Andrew Rogers brings the mystical down to earth

Peter Webster -- Interior Design, 8/1/2009 12:00:00 AM

Andrew Rogers
Slice (2003)

Over the last decade, in 12 geographical locations around the world, sculptor Andrew Rogers has produced a series of 32 monumental "geoglyphs," giant images inscribed on the landscape with stones, gravel, earth, or chalk. When Andrew Rogers: Geoglyphs, Rhythms of Life, a recent monograph chronicling the massive project, calls it "the world's largest contemporary land art undertaking," you really believe it.

Not that he has always worked so big. Before the millennium, he was best known for abstract bronzes, particularly a sculpture also called Rhythms of Life. Comprising a juxtaposed sphere, curve, and cascading ribbon, the 8 ½-foot-tall work is a symbolic expression of human existence as the interplay of the planned and the unforeseen. "It's about our journey through life and all the diverse influences upon us," he says.

Andrew Rogers Steve Reevis Andrew Rogers
Andrew Rogers with Steve Reevis, a member of the Blackfeet Nation dressed for the smoke ceremony that concluded construction of Rhythms of Life and Atlatl (2008) in California's Mojave Desert. The building of Ascend (2005) in Kurunegala, Sri Lanka.

When asked to create a sculpture in Israel's Arava desert, he saw that only a massive environmental work would stand up to the site's vast drama. So he assembled a team that included two Israeli engineers, three architecture students from the Technion—Israel Institute of Technology, and 20 Arab stonemasons and laborers, many of them bedouins, to construct a 125-foot-long, 108-foot wide, 12-foot-high geoglyph from local limestone boulders. The work took its form and name from the Hebrew letters for chai, the Jewish cry of exultation: To life!

"Once the first geoglyph was completed, I thought, This is something worth exploring," Rogers says. He returned to the same desert to construct a second limestone geoglyph, equally large—and equally celebratory. It's a horizontal reworking of his bronze Rhythms of Life "as if I'd drawn it on the earth," he explains. This dynamic, curving form would not only repeat at the 11 subsequent sites in the global project but would also give the series its title. The pieces are, as he notes, "metaphors for the eternal cycle of life, growth, and all the attendant emotions that color human existence. They are optimistic symbols of life and regeneration, expressive and suggestive of human striving and introspection."

Andrew Rogers
Villagers passing rocks up a hillside for Presence (2005) in Bolivia's Cerro Rico mountains.

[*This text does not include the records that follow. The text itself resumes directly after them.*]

Values estimated by a neural network.

Calculations on Zn_{i} in Sr2ZnO3 in Cmc2_1 (in the growth that favours it most) with ML-r²SCAN with HSE06 band edges (remark: further charges may be stable) yield an energy of defect formation with the Fermi level at the gap centre of 1.46 eV.
With ML-r²SCAN with HSE06 band edges, we obtain for Te on Sb's site in TbPtSb in F-43m (in the growth that favours it most) (remark: further charges may be stable) an energy of defect formation with the Fermi level at the gap centre of 0.71 eV.
With an ML model of the study of a defect (r²SCAN, against HSE06's band edges), we obtain for Ga_{Cu} in LiCu3Cd6Ga4S14 in C2 (remark: further charges may be stable) an E_form (mid-gap Fermi level, growth conditions favoring the defect) of 0.57 eV.
Calculations on Sn_{In} in Sr2InAlSe5 in Cmc2_1 (in the growth that favours it most) with ML-r²SCAN+rVV10 with HSE06 band edges (remark: further charges may be stable) yield an energy of defect formation with the Fermi level at the gap centre of 0.23 eV.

{"formula": "ZnB2O4", "sg": "C2/c", "xc": "ML-DFT (r2SCAN)", "vibrational free energy (100 K) [meV/atom]": 110.7}
{"formula": "orthorhombic Ti2PS10", "sg": "P2_12_12", "xc": "ML-r2SCAN + spin-orbit coupling", "r2SCAN gap with the coupling [eV]": 0.97}
{"formula": "cubic Na8GeP4", "sg": "Fd-3m", "case": "at 300 K", "xc": "ML-DFT (r2SCAN)", "tunnelling percent of conductivity": 22.6}
{"formula": "rhombohedral TlAgTeO4", "sg": "R-3", "xc": "ML-DFT (r2SCAN)", "hole mass (in the ab plane) [m_e]": 4.7}
{"formula": "Cu2AsF6", "sg": "C2/c", "xc": "ML-r2SCAN+U", "reflectance (450 nm) [%]": 7.1}
{"formula": "Sr3Zr2Ga18Si18Rh2", "sg": "P-4m2", "xc": "ML-DFT (r2SCAN)", "reflectance (550 nm) [%]": 57.6}
{"formula": "orthorhombic ordered Mg0.5Zn0.5Br2", "sg": "Pnma", "xc": "ML-r2SCAN+rVV10", "cohesive energy [eV/atom]": 2.87}
{"formula": "monoclinic RbCrP2Se7", "sg": "C2", "xc": "ML-r2SCAN+rVV10", "Curie Weiss temperature [K]": 4}
{"formula": "NdEuGe4Te2AuS5", "sg": "P-1", "xc": "ML-DFT (r2SCAN)", "distance to the next conduction band of its spin [eV]": 0.20}
{"formula": "rhombohedral Bi3Zn2Sb3Se14", "sg": "R-3m", "xc": "ML-DFT (r2SCAN)", "net magnetic moment [μB/atom]": 0.000}
{"formula": "rhombohedral intermetallic In2W5", "sg": "R-3m", "xc": "ML-DFT (r2SCAN)", "reflectance (450 nm) [%]": 54.4}
{"formula": "monoclinic Cu2ZnTeS2", "sg": "C2/m", "xc": "ML-DFT (r2SCAN)", "mean interband ε2 from 800 to 2500 nm": 14.0}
# Learned estimates of DFT results (not calculations)

[ML-DFT-r2SCAN] LaScNb2ZnN6 (No. 8): ΔE to next CB = 0.66 eV
[ML-DFT-r2SCAN] Sr2CdP2 (No. 14): ΔE to next CB = 0.17 eV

# Surrogate-model predictions for materials that may not exist (not simulated directly)

La₄AuAsS₂ [P2/m] by ML-r²SCAN+rVV10 → absorption of a small sphere in water (700 to 1350 nm) 14.4 μm²/μm³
Within ML-r²SCAN, LaMg₅Ti₃Ni₂Sn₂ [P2] is found to have a plasma frequency of 1.67 eV.
Pt₃Sn (111) on β-YF3-type YF₃ (001) was studied in ML-r²SCAN+rVV10 with HSE06 band edges, where its Schottky barrier Φn equals 4.96 eV.
SrNb₆Ag₂O₄ [Pnnm] was studied in ML-r²SCAN, where its B0 equals 156 GPa.
Bi4GeSe6S [P-3m1] was studied in ML-r²SCAN+rVV10 (remark: without LO-TO splitting), where its ω_max(Γ) equals 221 cm⁻¹.
Within ML-r²SCAN+U, Ba₆Mn₅O₁₃ [C2] is found to have a modulus of rigidity of 52 GPa.
Within ML-r²SCAN, LaY₃Si₁₅Ge₅ [P2/c] is found to have an enthalpy of formation of -0.30 eV/atom.
amorphous Sc67Y33 oxynitride with 41% N was studied in ML-r²SCAN+rVV10 (remark: a learned potential made the glass), where its Young's modulus equals 129 GPa.
Zr₂Rh₂Zn(001) [Immm] was studied in ML-RPBE, where its RPBE ΔE_ads(*N) equals -1.25 eV.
# Approximate values from a learned model for real and hypothetical materials

YScO3 (yttrium scandate) [R-3, No. 148] by ML-r2SCAN (remark: without LO-TO splitting) => maximum zone-center phonon frequency (no LO-TO splitting) 625 1/cm
Mg4Mn9NbV3Fe [C2, No. 5] by ML-r2SCAN => estimated band gap 0.0 eV
Mo2Co2AlBi [I-42d, No. 122], Co-site vacancy (VCo), optimal growth conditions for forming the defect by ML-r2SCAN with HSE06 band edges (remark: further charges may be stable) => defect formation energy E^f for a mid-gap Fermi level 1.7 eV
Ca2SnMoO6 [P2_1/c, No. 14] by ML-r2SCAN => effective mass (holes) 7 m₀
GeB2S4 [Cccm, No. 66] by ML-HSE06 => estimated band gap 2.4 eV
RbPt2S3 [R-3m, No. 166] by ML-HSE06 => high-frequency relative permittivity 6.5
Mg2HfSe4 [P4_122, No. 91] by ML-r2SCAN => optical dielectric constant calculated with r2SCAN 6.4
BP (100) [F-43m]/ThSiO4 (110) [I4_1/amd] by ML-r2SCAN+rVV10 (remark: this method failed a lab check) => interfacial work of separation 1.2 J/m^2
BaPtAlF7 [C2/c, No. 15] by ML-HSE06 => high-frequency relative permittivity 2.4
Lu3Au3Bi4(110) surface [I-43d, No. 220], from the bulk band edges by ML-HSE06 => ionization potential (IP) 4.8 eV
WNbO4 [Cmmm, No. 65] by ML-PBEsol => estimated band gap 0.0 eV
Mg24Zn7MnTe32(100) surface [P-43m, No. 215] by ML-r2SCAN+rVV10 => ionization potential (IP) 5.7 eV
CaGa2O4 (calcium gallate) [Pnma, No. 62] by ML-r2SCAN => estimated band gap 4.1 eV
amorphous Si0.56Ta0.26Sr0.18O1.95 by ML-HSE06 (remark: a learned potential made the glass) => estimated energy gap including band tails 5.1 eV
amorphous In0.77Hf0.09Sn0.07Ba0.07O1.545 by ML-r2SCAN+rVV10 (remark: a learned potential made the glass) => mass per unit volume 7.0 g/cm³
La2Zr2O7 (110) [Fd-3m] with a SiTe2 (0001) [P-3m1] overlayer by ML-r2SCAN+rVV10 with HSE06 band edges (remark: this method failed a lab check) => Schottky barrier Φ_n 3.8 eV
V3MoP3 [R-3c, No. 167] by ML-PBEsol => compression modulus 210 GPa
SeF4 (selenium tetrafluoride) [Fdd2, No. 43] by ML-r2SCAN => static k value 5.5
Ag (silver), P as a dilute alloying solute by ML-r2SCAN => solution enthalpy referenced to the pure solute element 0.8 eV
Mn2Rh4Sn2Si [I4/mmm, No. 139], neutral Si-site vacancy (VSi), Si-rich conditions by ML-r2SCAN => ΔE_f 2.5 eV
Zn4Se3S(01-18) surface [R-3m, No. 166] by ML-r2SCAN+rVV10 => ionization potential (IP) 5.7 eV
amorphous Ge28Te9Se63 by ML-r2SCAN with HSE06's shift (remark: a learned potential made the glass; this method failed a lab check) => estimated E_g (Tauc) 1.5 eV
ZrS3 (zirconium trisulfide) [P2_1/m, No. 11], As on the S site (AsS) by ML-HSE06 (remark: further charges may be stable) => (0/+) thermodynamic transition level above the valence band edge 1.1 eV
Sr2Zr11CdAl2Bi2 [P2/m, No. 10] by ML-r2SCAN => heat of formation -0.3 eV/atom
Ta3Pt5 [P4/mmm, No. 123] by ML-r2SCAN => heat of formation -0.7 eV/atom
KV2O4(SeO3) [Pnma, No. 62] by ML-r2SCAN+U => G 23 GPa
CuPd (110)–CeO2 (111) interface by ML-r2SCAN+rVV10 with HSE06 band edges => Schottky barrier Φ_n 0.9 eV
Ag2U3S8 [C2/m, No. 12] by ML-r2SCAN+rVV10 => estimated band gap 0.0 eV
HgSe (mercury selenide) [F-43m, No. 216], Dy on the Hg site (DyHg) by ML-r2SCAN+rVV10 with HSE06 band edges (remark: further charges may be stable; 4f levels left out) => (0/+) thermodynamic transition level above the valence band edge 0.1 eV
ML HfS2/Tl (0001) interface by ML-r2SCAN+rVV10 with HSE06 band edges (remark: this method failed a lab check) => Schottky barrier Φ_n 0.2 eV
Ba3Sr3Si2N8 [P2_12_12_1, No. 19] by ML-r2SCAN => estimated band gap 1.6 eV
amorphous Ga7Sb30Se63 by an ML model of a learned potential => density (d) 5.1 g/cm³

{"formula": "Pnma HfSi(001) on R-3m KLaO2(10-14)", "xc": "ML-r²SCAN+rVV10 with HSE06 band edges", "remark": "this method failed a lab check", "Schottky barrier to the valence band [eV]": 3.76}
{"formula": "MgCu2(100) (Fd-3m)/RuIn3(001) (P42/mnm)", "xc": "ML-r²SCAN+rVV10 with HSE06 band edges", "remark": "this method failed a lab check", "Schottky barrier to the valence band [eV]": 0.19}
{"formula": "NbC(100) (Fm-3m)/Ba3SiO5(112) (I4/mcm)", "xc": "ML-r²SCAN+rVV10 with HSE06 band edges", "remark": "this method failed a lab check", "Schottky barrier to the valence band [eV]": 1.87}
{"formula": "Ti(0001) (P63/mmc)/RuSb2(110) (Pnnm)", "xc": "ML-r²SCAN+rVV10 with HSE06 band edges", "remark": "this method failed a lab check", "Schottky barrier to the valence band [eV]": 0.53}
{"formula": "HfN(100) (Fm-3m)/ScF3(110) (Pm-3m)", "xc": "ML-r²SCAN+rVV10 with HSE06 band edges", "remark": "this method failed a lab check", "Schottky barrier to the valence band [eV]": 7.35}
{"formula": "P63/mmc Mg(0001) on P-1 Mg2V2O7(010)", "xc": "ML-r²SCAN+rVV10 with HSE06 band edges", "remark": "this method failed a lab check", "Schottky barrier to the valence band [eV]": 3.89}
{"formula": "RuAl(110) (Pm-3m)/MoS2(0001) (R3m)", "xc": "ML-r²SCAN+rVV10 with HSE06 band edges", "remark": "this method failed a lab check", "Schottky barrier to the valence band [eV]": 0.75}
{"formula": "P63/mmc Ti2AlN(0001) on I-42d CdSiAs2(110)", "xc": "ML-r²SCAN+rVV10 with HSE06 band edges", "remark": "this method failed a lab check", "Schottky barrier to the valence band [eV]": 0.94}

By the time Rogers added two further works to the desert location, the idea of extending the privately funded enterprise globally had evolved, as had the methods of achieving the goal. He would choose remote desert or plateau landscapes, devise geoglyphs based on symbols from the myths and history of the indigenous population, and construct them—along with his own signature geoglyph—employing local materials and workers. (More than 5,000 people total labored on the various sites, providing a significant economic dividend in what are often very poor communities.) Among the results are Bunjil, depicting the wedge-tailed eagle that is the Great Ancestral Spirit in Geelong, Australia; The Gift, derived from a rock carving in Cappadocia, Turkey; Ancient Language, inspired by a stone carving in Chile's Atacama desert; and the final installment, Atlatl, based on a rock carving of a spear thrower in California's Mojave Desert.

Andrew Rogers
Shot from a hot-air balloon, The Gift (2007) in Cappadocia, Turkey.

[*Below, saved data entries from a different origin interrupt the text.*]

# A fitted model's guesses (not calculations)

ML-r²SCAN run on MnNa2O12PaPt3 (R3) finished: formation energy with spin-orbit coupling = -1.56 eV/atom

Formula, Space group, Case, Functional, Remark, Result
non-crystalline Al₀.₅₇Nb₀.₄₃O₁.₉₃, -, -, ML-r²SCAN+rVV10, a learned potential made the glass, density ρ 3.97 g cm⁻³
W₃MnCo₄Al₄, Pm, (102̄)-oriented surface, ML-r²SCAN, -, γ_surf 2.66 J/m2
La₆Ir₃In, P6₃mc, -, ML-r²SCAN, -, plasma energy 1.60 eV
Ag5In2Ga2, C2/m, (100) surface, ML-r²SCAN, -, γ_surf 0.63 J/m2
"non-crystalline SiH (atomic ratio Si:H = 79:21, mass density 2.146 g cm⁻³)", -, -, ML-r²SCAN, a learned potential made the glass, static relative permittivity 13.8
MgHf2O(PO4)2, Pnma, -, ML-r²SCAN+U, -, hole mass 4.0 m_0
1L-WSSe (Se side down) on a HfN(100) electrode, -, -, ML-r²SCAN+rVV10 with HSE06 band edges, this method failed a lab check, n-type Schottky barrier height 0.36 eV
cubic ZrRu(110) contact on hexagonal BeO(101̄0), -, -, ML-r²SCAN+rVV10 with HSE06 band edges, this method failed a lab check, n-type Schottky barrier height 4.74 eV
Sb₂O₃, Pccn, "Hᵢ, at the chemical potential limit most favorable to the defect", ML-r²SCAN with HSE06 band edges, further charges may be stable, formation energy (EF = Eg/2) 0.72 eV
Li3Ni2H12Pt2, Im-3m, -, ML-r²SCAN, -, formation energy per atom -0.23 eV per atom
Ca2As2O7, Cmc21, (010) surface, ML-r²SCAN, -, ionization potential 7.28 eV
AgZn/6H-SiC(0001̄), -, -, ML-r²SCAN with HSE06 band edges, this method failed a lab check, n-type Schottky barrier height 2.59 eV
ZrIrZn, Pnma, -, ML-r²SCAN, -, G 41.4 GPa
LaAl₄C₃N, P1̄, calculated at 300 K, ML-r²SCAN, -, kL (no isotope scattering) 8.6 W/m·K
HgScHf2C2, P63/mmc, -, ML-r²SCAN, -, estimated energy band gap 0.00 eV
"Cd₀.₃₁₂₅Mg₀.₆₈₇₅S₀.₈₁₂₅Se₀.₁₈₇₅–In₀.₁₂₅Al₀.₁₂₅Ga₀.₇₅As₀.₉₃₇₅Sb₀.₀₆₂₅ heterointerface, strained to GaAs (001)", -, -, ML-HSE06+SOC, this method failed a lab check, conduction band offset (second layer relative to the first layer) -0.09 eV
Nb2Mn3Fe, R-3m, (0001) surface, ML-r²SCAN+rVV10, -, γ_surf 2.96 J/m2
NbC/ZnO(0001), -, -, ML-r²SCAN, -, interfacial energy per unit area (γ_int) -1.58 J/m2
ScRh2IrB, P4/mmm, -, ML-r²SCAN, -, bulk modulus 228 GPa
ordered Sr₀.₁₂₅Ca₀.₈₇₅Tl₂Se₂, P3̄m1, calculated at 300 K, ML-r²SCAN+rVV10, -, kL (no isotope scattering) 0.72 W/m·K
ordered Mg₀.₂Cd₀.₈Se, I4̄, N_Se, ML-HSE, further charges may be stable, acceptor level (0/-1) above Ev 0.26 eV
Sr₂O(CN₂), R3̄m, Si_N, ML-r²SCAN with HSE06 band edges, further charges may be stable, acceptor level (0/-1) above Ev 2.55 eV
Hf3N4, I-43d, O on N's site, ML-r²SCAN with HSE06 band edges, further charges may be stable, donor level (+1/0) above Ev 1.92 eV
CuGa₅N₈, F4̄3m, (100)-oriented surface, an ML model of the study of adsorption in HSE06+D4 (starting from r²SCAN+rVV10's structures), -, O adsorption energy (HSE06+D4) 1.53 eV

It is the close involvement of locals in the conception and construction of the geoglyphs that distinguishes Rogers's work from such classic American land art as Robert Smithson's Spiral Jetty on the Great Salt Lake in Utah or Michael Heizer's Double Negative trenches cut into the Mormon Mesa in Nevada. In some respects, Rogers's series seems closer in spirit to certain types of aboriginal art in his native Australia. "Indigenous Australians have always drawn landscapes as if seen from the air," Rogers says. "Modern technology allows us to actually see what those people visualized." In fact, satellite photographs of all his geoglyphs appear in the book. "It helps us, as humans, to get things into perspective in terms of scale relative to the cosmos and the earth itself," he explains. That is the impressive impulse behind all the earthworks in the Rhythms of Life series.

Andrew Rogers
Ancient Language (2004), constructed in Chile's Atacama desert.